A need exists in the petroleum industry for cost reductions with regard to underwater operations, while maintaining or increasing robustness and safety, compared to current practice. It is widely known that the construction, operation and decommissioning of offshore wells involve major investments and operational costs, especially for petroleum fields which are located in challenging waters with large water depths, high sea states and large underwater currents. Subsea production systems currently are controlled by umbilicals that normally contain hydraulic and electrical power supply and electrical and/or optical communication lines. These umbilicals are typically connected between the platform or intervention vessel and the subsea equipment. In the simplest variant, subsea installations are controlled by direct hydraulic control.
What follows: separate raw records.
DFT results

## monoclinic Si4Ge2CSn (space group Pm)
optB86b-vdW results
remark: doubtful: it includes the strain energy of another functional's geometry
enthalpy of mixing ΔH_mix from the Pm end members Si4Ge3Sn and Si4C3Sn: 18.08 meV/atom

Compound & Space group & Case & Theory & Remark & Result \\
\hline
Mg$_2$OS & Pmmn & - & LDA & - & calculated widest gap near the Fermi level 3.123 eV; calculated gap between filled and empty levels 3.123 eV \\
TaNiP & Pnma & $\mathrm{V_{Ta}}$ (q = 0), supercell size: 24 atoms, reference: pure elements & MACE-MPA-0 (machine-learned potential) & - & formation energy 1.16 eV \\
Cs2SnBr4I2 & I4/mmm & - & GAM & doubtful: it includes the strain energy of another functional's geometry & formation energy -1.21 eV per atom \\
Pd$_2$B & Pnnm & (001) slab, 4.7 Å thin film & GGA-PBEsol & - & work function 4.89 eV \\
TaNi & P4/nmm & (001) slab, 17.3 Å thin film & r²SCAN+rVV10 & - & surface energy 3.81 J/m² \\
Cu$_3$Al & P3m1 & - & r²SCAN & - & density of states within about 0.4 eV of the Fermi level 0.294 states/eV per atom \\
La$_2$Cu$_2$O$_5$ & Pbam & - & vdW-DF3-opt1 & - & density of states within about 0.4 eV of the Fermi level 0.243 states/eV per atom \\
InScAl$_2$O$_6$ & Cm & - & GGA-PBEsol & - & electron effective mass 0.41 electron masses \\
MoCo$_2$Al & P4/mmm & $\mathrm{V_{Al}}$ (q = 0), supercell size: 32 atoms, reference: pure elements & GGA-PBEsol & - & formation energy 3.29 eV \\
MgAg$_3$Zn$_3$ & - & (0001)-oriented slab, thickness: approx. 9 Å, indexing: ordered cell, substitution: Hg for outermost Ag & HSE & - & density of states within about 0.2 eV of the Fermi level 0.274 states/eV per atom \\
VO & P4/nmm & (100) surface, 12.6 Å film & GGA-PBEsol & - & surface energy 0.92 J/m² \\
YRu2Zn2C & P4/mmm & In substituting for Zn, 25% In & LAK & - & density of states within about 0.4 eV of the Fermi level 0.375 states/eV per atom \\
First-principles data

Experiment gives TlSe (I4/mcm) a Debye temperature of 180 K (tetragonal). We ran OFR2 on tetragonal thallium monoselenide (I4/mcm) and found that its longitudinal wave velocity v_l is 2.37 km s⁻¹, its S-wave velocity V_S is 1.27 km s⁻¹ and its Debye temperature is 138 K.
Experiment gives CuZn (Pm-3m) a Debye temperature of 299 K. When β-brass (CuZn) (Pm3̄m) is calculated with MS2, the longitudinal wave velocity v_l is 4.68 km s⁻¹, the S-wave velocity V_S is 2.10 km s⁻¹ and the Debye temperature is 271 K.
As measured, Y3Fe5O12 (Ia-3d) has a longitudinal speed of sound of 7.193 km/s (garnet, 293 K, Hill average of single-crystal elastic constants, ultrasonic pulse), a transverse speed of sound of 3.886 km/s (garnet, cubic, 293 K, Hill average of single-crystal constants, ultrasonic pulse) and a Debye temperature of 567 K (garnet, cubic, 293 K, from elastic constants, Hill average of single-crystal constants, ultrasonic pulse). We ran r2SCAN on YIG (Ia3̄d) and found that its longitudinal wave velocity v_l is 7.14 km s⁻¹, its S-wave velocity V_S is 3.80 km s⁻¹ and its Debye temperature is 556 K.
In experiments on CdGeAs2 (I-42d), the longitudinal speed of sound is 3.78 km/s and the Debye temperature is 240.9 K (chalcopyrite, calorimetric, extrapolated to 0 K). We ran BLYP on chalcopyrite cadmium germanium arsenide and found that its longitudinal wave velocity v_l is 3.93 km s⁻¹, its S-wave velocity V_S is 2.26 km s⁻¹ and its Debye temperature is 244 K.
Measurements on Zn3P2 (P42/nmc) find a longitudinal speed of sound of 5181 m/s (polycrystal, ultrasonic), a transverse speed of sound of 2501 m/s (polycrystal, ultrasonic) and a Debye temperature of 369 K (tetragonal, 160 K). We ran RPBE on α-Zn3P2 (P42/nmc) and found that its longitudinal wave velocity v_l is 4.80 km s⁻¹, its S-wave velocity V_S is 2.74 km s⁻¹ and its Debye temperature is 336 K.
Measurements on MnB2 (P6/mmm) find a Debye temperature of 630 K (calorimetric, low temperature, acoustic modes only convention, low-temperature heat capacity). When AlB2-type manganese diboride (P6/mmm) is calculated with optB86b-vdW, the longitudinal wave velocity v_l is 9.10 km s⁻¹, the S-wave velocity V_S is 5.48 km s⁻¹ and the Debye temperature is 907 K.
In experiments on LaTe3 (Cmcm), the Debye temperature is 180.4 K (single crystal, calorimetric, relaxation calorimetry). When lanthanum tritelluride (Cmcm) is calculated with vdW-DF2, the longitudinal wave velocity v_l is 2.89 km s⁻¹, the S-wave velocity V_S is 1.52 km s⁻¹ and the Debye temperature is 141 K.
As measured, RbBi2 (Fd-3m) has a Debye temperature of 127 K (single crystal, calorimetric, low-temperature specific heat). We ran PBE+D3 on Laves phase RbBi₂ and found that its longitudinal wave velocity v_l is 2.44 km s⁻¹, its S-wave velocity V_S is 1.18 km s⁻¹ and its Debye temperature is 119 K.
Experimentally, Ni3Al (Pm-3m) has a Debye temperature of 467 K (Cu3Au type, calorimetric, from fit over 10 to 15 K, heat capacity). When L12 trinickel aluminide is calculated with PBE+D3, the longitudinal wave velocity v_l is 6.55 km s⁻¹, the S-wave velocity V_S is 3.56 km s⁻¹ and the Debye temperature is 523 K.
As measured, FeGe (P213) has a Debye temperature of 390 K (cubic B20, single crystal, calorimetric, low-temperature specific heat). When B20 iron germanide (P2₁3) is calculated with rVV10, the longitudinal wave velocity v_l is 5.53 km s⁻¹, the S-wave velocity V_S is 3.04 km s⁻¹ and the Debye temperature is 428 K.
In the lab, Hf2InC (P63/mmc) shows a Debye temperature of 330 K (211 MAX phase, calorimetric). When Hf2InC MAX phase (P63/mmc) is calculated with r²SCAN+D4, the longitudinal wave velocity v_l is 4.92 km s⁻¹, the S-wave velocity V_S is 2.99 km s⁻¹ and the Debye temperature is 378 K.
When double perovskite barium nickel tungstate is calculated with revTPSS, the longitudinal wave velocity v_l is 5.61 km s⁻¹, the S-wave velocity V_S is 3.11 km s⁻¹ and the Debye temperature is 437 K.
Experiment gives Pd2HfAl (Fm-3m) a Debye temperature of 177 K (cubic Heusler, calorimetric, heat capacity). When L21 Pd₂HfAl is calculated with LAK, the longitudinal wave velocity v_l is 4.24 km s⁻¹, the S-wave velocity V_S is 1.54 km s⁻¹ and the Debye temperature is 203 K.
Experimentally, CoSb3 (Im-3) has a longitudinal speed of sound of 4.76 km/s (skutterudite, 298 K, 99% dense), a transverse speed of sound of 2.8 km/s (skutterudite, 298 K, 95% dense) and a Debye temperature of 307 K (skutterudite, 298 K, from elastic constants, 99.5% dense). We ran RPBE on skutterudite cobalt triantimonide and found that its longitudinal wave velocity v_l is 4.57 km s⁻¹, its S-wave velocity V_S is 2.75 km s⁻¹ and its Debye temperature is 312 K.
We ran revPBE+D3 on GdRh₂Si₂ (I4/mmm) and found that its longitudinal wave velocity v_l is 5.93 km s⁻¹, its S-wave velocity V_S is 3.44 km s⁻¹ and its Debye temperature is 451 K.
Experiment gives CdS (hexagonal, P63mc) a Debye temperature of 215 K. Experiment gives CdS (hexagonal, point group 6mm, P63mc) a longitudinal speed of sound of 4500 m/s (single crystal, extensional mode) and a transverse speed of sound of 1800 m/s, or 1.8 km/s (single crystal, shear mode). When zinc blende cadmium sulfide (F4̄3m) is calculated with OFR2, the longitudinal wave velocity v_l is 4.18 km s⁻¹, the S-wave velocity V_S is 1.83 km s⁻¹ and the Debye temperature is 208 K.
In the lab, TiN (Fm-3m) shows a longitudinal speed of sound of 9.4 km/s (Brillouin scattering), a transverse speed of sound of 5.72 km/s (Brillouin scattering) and a Debye temperature of 650 K. We ran BLYP on rock salt titanium nitride and found that its longitudinal wave velocity v_l is 9.70 km s⁻¹, its S-wave velocity V_S is 5.77 km s⁻¹ and its Debye temperature is 885 K.
In experiments on CuGaSe2 (I-42d), the Debye temperature is 280 K (chalcopyrite). We ran rev-vdW-DF2 on chalcopyrite copper gallium diselenide (I4̄2d) and found that its longitudinal wave velocity v_l is 4.30 km s⁻¹, its S-wave velocity V_S is 2.26 km s⁻¹ and its Debye temperature is 265 K.
Measurements on Al2O3 (R-3c) find a longitudinal speed of sound of 11000 m/s (sapphire, average value), a transverse speed of sound of 6360 m/s (ceramic, sample density 3.80 g/cm3) and a Debye temperature of 1000 K (sapphire, approximate value). We ran vdW-DF3-opt2 on α-alumina (R3̄c) and found that its longitudinal wave velocity v_l is 10.7 km s⁻¹, its S-wave velocity V_S is 6.27 km s⁻¹ and its Debye temperature is 1007 K.
We ran BLYP on LaTi₂Al₂₀ (Fd3̄m) and found that its longitudinal wave velocity v_l is 6.56 km s⁻¹, its S-wave velocity V_S is 3.96 km s⁻¹ and its Debye temperature is 495 K.
When Cu (Fm-3m) is measured, the longitudinal speed of sound is 5010 m/s (298 K, rolled), the transverse speed of sound is 2.304 km/s (fcc, resonant ultrasound spectroscopy) and the Debye temperature is 315 K (fcc, 298 K). When fcc copper is calculated with PBE+D3, the longitudinal wave velocity v_l is 5.19 km s⁻¹, the S-wave velocity V_S is 2.59 km s⁻¹ and the Debye temperature is 378 K.
In experiments on VO (Fm-3m), the Debye temperature is 614 K. When rock salt vanadium monoxide (Fm3̄m) is calculated with r²SCAN+rVV10, the longitudinal wave velocity v_l is 7.53 km s⁻¹, the S-wave velocity V_S is 4.18 km s⁻¹ and the Debye temperature is 619 K.
In experiments on Sc (P63/mmc), the longitudinal speed of sound is 5.57 km/s, the transverse speed of sound is 3.07 km/s (polycrystal, transducer transit time) and the Debye temperature is 345.3 K (α, hcp, at 0 K). When hcp scandium (P6₃/mmc) is calculated with r²SCAN+D4, the longitudinal wave velocity v_l is 5.99 km s⁻¹, the S-wave velocity V_S is 3.53 km s⁻¹ and the Debye temperature is 399 K.
Experiment gives Ni2ZrSn (Fm-3m) a Debye temperature of 318 K (Heusler). When full-Heusler Ni₂ZrSn is calculated with r²SCAN+rVV10, the longitudinal wave velocity v_l is 5.21 km s⁻¹, the S-wave velocity V_S is 2.51 km s⁻¹ and the Debye temperature is 336 K.
When CsCl-type TmCd (Pm-3m) is calculated with BEEF-vdW, the longitudinal wave velocity v_l is 3.23 km s⁻¹, the S-wave velocity V_S is 1.73 km s⁻¹ and the Debye temperature is 189 K.
When MnNiSb (F-43m) is measured, the Debye temperature is 312 K (bulk, from wave vector dependent scattering, inelastic neutron scattering). When C1b MnNiSb is calculated with rev-vdW-DF2, the longitudinal wave velocity v_l is 4.88 km s⁻¹, the S-wave velocity V_S is 2.55 km s⁻¹ and the Debye temperature is 331 K.
In experiments on LuPtBi (F-43m), the Debye temperature is 190 K (cubic half-Heusler, calorimetric, specific heat). When half-Heusler LuPtBi is calculated with AM05, the longitudinal wave velocity v_l is 3.48 km s⁻¹, the S-wave velocity V_S is 1.84 km s⁻¹ and the Debye temperature is 213 K.
Experimentally, NbC (Fm-3m) has a Debye temperature of 637 K (NaCl type, 298 K, diffraction, X-ray Debye-Waller factors). We ran r2SCAN on rock salt niobium carbide and found that its longitudinal wave velocity v_l is 8.80 km s⁻¹, its S-wave velocity V_S is 5.27 km s⁻¹ and its Debye temperature is 771 K.
Measurements on Ti3SiC2 (P63/mmc) find a longitudinal speed of sound of 9100 m/s (312 MAX phase), a transverse speed of sound of 5570 m/s (312 MAX phase) and a Debye temperature of 608 K (312 MAX phase, diffraction). When titanium silicon carbide (P6₃/mmc) is calculated with r²SCAN+rVV10, the longitudinal wave velocity v_l is 9.36 km s⁻¹, the S-wave velocity V_S is 5.76 km s⁻¹ and the Debye temperature is 828 K.
When Mg2Ge (Fm-3m) is measured, the Debye temperature is 492 K (from elastic constants measured by sound velocities at 80-300 K). We ran BEEF-vdW on antifluorite Mg2Ge (Fm-3m) and found that its longitudinal wave velocity v_l is 5.95 km s⁻¹, its S-wave velocity V_S is 3.77 km s⁻¹ and its Debye temperature is 439 K.
We ran PBEsol on DyCuGe (P63mc) and found that its longitudinal wave velocity v_l is 4.52 km s⁻¹, its S-wave velocity V_S is 2.65 km s⁻¹ and its Debye temperature is 330 K.
Experiment gives Pd2Si (P-62m) a Debye temperature of 337 K (calorimetric, low-temperature specific heat). We ran r²SCAN+D3 on palladium silicide (P6̄2m) and found that its longitudinal wave velocity v_l is 5.40 km s⁻¹, its S-wave velocity V_S is 2.47 km s⁻¹ and its Debye temperature is 335 K.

Such traditional solutions to, e.g., operate well tools are seen as very reliable, but the experience is that they also have distinct challenges.
The use of hydraulic lines from the surface to the seabed requires extensive use of materials that are heavy and expensive. Larger water depths require large umbilicals to control subsea equipment mounted within, on or next to the wellhead. The hydraulic response time will be slow when the umbilical cord is long. The use and handling of such umbilicals are also challenging, and it is not unusual for the umbilicals to be damaged during use, particularly when the umbilicals are used in areas where they may be squeezed between adjacent and external equipment. An example of this is when the umbilical is used during completion of a subsea well in a so-called well completion operation. Here the hydraulically operated well tools are controlled by direct hydraulic lines from the drilling rig to the wellhead, and it is not unusual for the umbilical cord to contain 15 to 20 separate hydraulic lines. These lines are bundled together, preferably with some electrical conductors for transmitting electrical power to sensors, to form the umbilical. The outside diameter of the umbilical typically ranges from 70 mm to 100 mm. The umbilical is installed by attaching it to the work tube (e.g., with clamps). The work tube is used to install the tubing and its underwater suspension (i.e., a tubing hanger) in the wellhead or wellhead module. The work tube can be a drill string or a smaller riser—typically about 75 mm (3″) to 180 mm (7″) inner diameter. This assembly is lowered through the rig drill floor, where the marine riser of the rig is also connected. The marine riser is a large outer tube (535 mm (21″) outside diameter) which also extends from the drilling rig to the well head, and is connected to the wellhead with a Blow Out Preventer—BOP. The umbilical is situated between the marine riser and the work tube and is in this case subject to large mechanical stresses. This is because the rig and marine riser move as a consequence of environmental loads, such as waves and sea currents.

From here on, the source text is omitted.